Martin was an American clergyman, Nobel Peace Prize winner and one of the principal leaders of the United States civil rights movement.

Martin Luther King was born on 15 January 1929 in Atlanta, Georgia. His father was a Baptist minister, his mother a schoolteacher. Originally named Michael, he was later renamed Martin. He entered Morehouse College in 1944 and then went to Crozer Religious Seminary to undertake postgraduate study, receiving his doctorate in 1955.

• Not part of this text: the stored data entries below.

DFT results

Compound  System  Method  Remark  Result
amorphous InGaZnO4 (cooled at 3 K/ps)  Ga atom (bonded to 4 O; to 5 O without the defect; 2.98 Å from the defect) at an O vacancy holding one H (charge -1; as H on metal; the missing O was bonded to 1 Ga and 2 Zn; nearest metals Ga at 1.8 Å, Zn at 2.0 Å, Zn at 2.7 Å, Ga at 3.0 Å and Ga at 3.3 Å)  HSE06 on r²SCAN geometries  such values missed their lab check; a learned potential made the glass; metals trap two of the electrons, and in HSE06 such forms are almost never as stable as charge +1; includes a lasting rearrangement of the glass; the sign means little, as η is near 1  ⁷¹Ga NMR quadrupolar coupling parameter C_Q -18.7 MHz
amorphous 2:1:1 indium-gallium-zinc oxide  Ga atom (bonded to 5 O; 3.56 Å from the defect) at interstitial H (charge +1; as a hydroxyl; nearest metals Zn at 2.5 Å, In at 2.6 Å, In at 2.7 Å, In at 2.9 Å and In at 3.2 Å)  HSE06 on r²SCAN geometries  such values missed their lab check; a learned potential made the glass  ⁷¹Ga NMR quadrupolar coupling parameter C_Q 13.5 MHz
amorphous 2:2:1 indium-gallium-zinc oxide  Ga atom (bonded to 4 O; 2.40 Å from the defect) at interstitial H (charge +1; as a hydroxyl; nearest metals Ga at 2.4 Å, In at 2.5 Å, Ga at 2.7 Å, Ga at 2.8 Å and In at 3.2 Å)  HSE06 on r²SCAN geometries  such values missed their lab check; a learned potential made the glass  ⁷¹Ga NMR quadrupolar coupling parameter C_Q -21.7 MHz
amorphous In-Ga oxide (In:Ga = 1:1)  Ga atom (bonded to 4 O at 1.81 to 1.89 Å), defect-free, quenched sample 3  r²SCAN with semicore states  such values missed their lab check; a learned potential made the glass  ⁷¹Ga NMR quadrupolar coupling parameter C_Q -23.6 MHz
amorphous In-Ga-Zn oxide (In:Ga:Zn = 4:2:3)  Ga atom (bonded to 5 O; 3.56 Å from the defect) at an O vacancy holding one H (charge +1; as H on metal; the missing O was bonded to 2 In and 2 Zn; nearest metals In at 2.0 Å, Zn at 2.2 Å, In at 2.3 Å, Zn at 2.6 Å and In at 3.4 Å)  HSE06 on r²SCAN geometries  such values missed their lab check; a learned potential made the glass  ⁷¹Ga NMR quadrupolar coupling parameter C_Q 14.4 MHz
amorphous In-Ga-Zn oxide (In:Ga:Zn = 1:2:1)  Ga atom (bonded to 4 O; 2.49 Å from the defect) at interstitial H (charge -1; as H on metal; nearest metals Zn at 1.7 Å, Ga at 1.9 Å, Ga at 2.5 Å, Ga at 2.8 Å and Zn at 3.1 Å)  r²SCAN  such values missed their lab check; a learned potential made the glass; usually not the lowest form at this charge; includes a lasting rearrangement of the glass  ⁷¹Ga NMR quadrupolar coupling parameter C_Q 26.5 MHz; η_Q 0.75
amorphous In-Ga oxide (In:Ga = 1:2)  Ga atom (neighbours O at 1.87, 1.89 and 1.90 Å; H at 1.55 Å; nearest metal In at 3.02 Å; 1.55 Å from the defect) at interstitial H (charge -1; as H on metal; nearest metals Ga at 1.5 Å, In at 3.0 Å, In at 3.0 Å, Ga at 3.1 Å and Ga at 3.2 Å)  HSE06 on r²SCAN geometries  such values missed their lab check; a learned potential made the glass; usually not the lowest form at this charge; the sign means little, as η is near 1  ⁷¹Ga NMR quadrupolar coupling parameter C_Q 25.4 MHz; η_Q 0.94
amorphous 2:3:1 indium-gallium-zinc oxide  Ga atom (bonded to 5 O at 1.84 to 2.10 Å), defect-free, quenched sample 2  LAK on r²SCAN geometries  such values missed their lab check; a learned potential made the glass  ⁷¹Ga NMR quadrupolar coupling parameter C_Q -22.9 MHz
According to HSE06 hybrid DFT, Ag2SiS3 in Cc, no. 9 (-3% uniaxial deformation along [010]) has an atomic volume of 21.4 A^3/atom.
According to SevenNet-0 (machine-learned potential), BaSiF6 in Fm-3m, no. 225 (remark: without LO-TO splitting) has a highest-frequency Γ mode without LO–TO splitting of 692 1/cm.
At the HSE06 hybrid DFT level, ScW2B6 in P6/mmm shows a calculated bandgap energy of 0.00 eV.
At the HISS level, MoCd3N4 in Pmn21, no. 31 shows a calculated lowest direct bandgap of 3.115 eV.
At the DFT (PBEsol) level, Sc4S4TeSe in Imm2, no. 44 (remark: without LO-TO splitting) shows a highest-frequency Γ mode without LO–TO splitting of 371 1/cm.
At the r2SCAN+D3(BJ)-ATM+SOC level, RbAg2RhF6 in R-3 (-0.8% biaxial strain in the (11-20) plane) shows an atomic volume of 16.1 A^3/atom.
According to AM05, ZnBeB in F-43m, no. 216 (remark: without LO-TO splitting) has a highest-frequency Γ mode without LO–TO splitting of 524 1/cm.
At the SCAN level, TaW3Mo3Al in R3 shows a DOS within ~0.2 eV of EF of 0.752 states/eV per atom.
According to DFT (PBEsol), PbInNb in Cmcm, no. 63 (remark: without LO-TO splitting) has a highest-frequency Γ mode without LO–TO splitting of 192 1/cm.
According to HSE06 hybrid DFT, Cd3Hg3SeTe5 in P3m1, no. 156 has a calculated bandgap energy of 0.20 eV.
According to HSE06 hybrid DFT, GaZnTi in P-6m2, no. 187 (remark: without LO-TO splitting) has a highest-frequency Γ mode without LO–TO splitting of 263 1/cm.
According to DFT (PBEsol), wurtzite AlN in P63mc, no. 186 (under biaxial strain of -2.25% in the (11-20) plane) has an atomic volume of 10.2 A^3/atom. In experiments on unstrained AlN (P63mc), the volume is 10.43 Å³/atom (diffraction).
According to PET-OMat-S (machine-learned potential), ZnCdGe2As4 in I-4, no. 82 has an atomic volume of 25.0 A^3/atom.
According to HSE06 hybrid DFT, NbTaLi2O6 in Amm2, no. 38 has a calculated lowest direct bandgap of 5.079 eV.
According to DFT (PBEsol), InLaSe3 in P21/m, no. 11 (constrained to the YInSe3 lattice) has an average nearest-neighbor distance of 2.695 angstrom and an average distance from the La site to its 6 nearest neighbors of 2.939 angstrom.
At the SevenNet-0+D3(BJ) (machine-learned potential) level, SiO2 in C2 (-1.6% biaxial strain in the (010) plane) shows an atomic volume of 14.6 A^3/atom. Experiment gives unstrained SiO2 (P3121) a volume of 12.58 Å³/atom (diffraction).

Returning to the South to become pastor of a Baptist Church in Montgomery, Alabama, King first achieved national renown when he helped mobilise the black boycott of the Montgomery bus system in 1955. This was organised after Rosa Parks, a black woman, refused to give up her seat on the bus to a white man - in the segregated south, black people could only sit at the back of the bus. The 382-day boycott led the bus company to change its regulations, and the supreme court declared such segregation unconstitutional.

In 1957, King was active in the organisation of the Southern Leadership Christian Conference (SCLC), formed to co-ordinate protests against discrimination. He advocated non-violent direct action based on the methods of Gandhi, who led protests against British rule in India culminating in India's independence in 1947.

In 1963, King led mass protests against discriminatory practices in Birmingham, Alabama where the white population were violently resisting desegregation.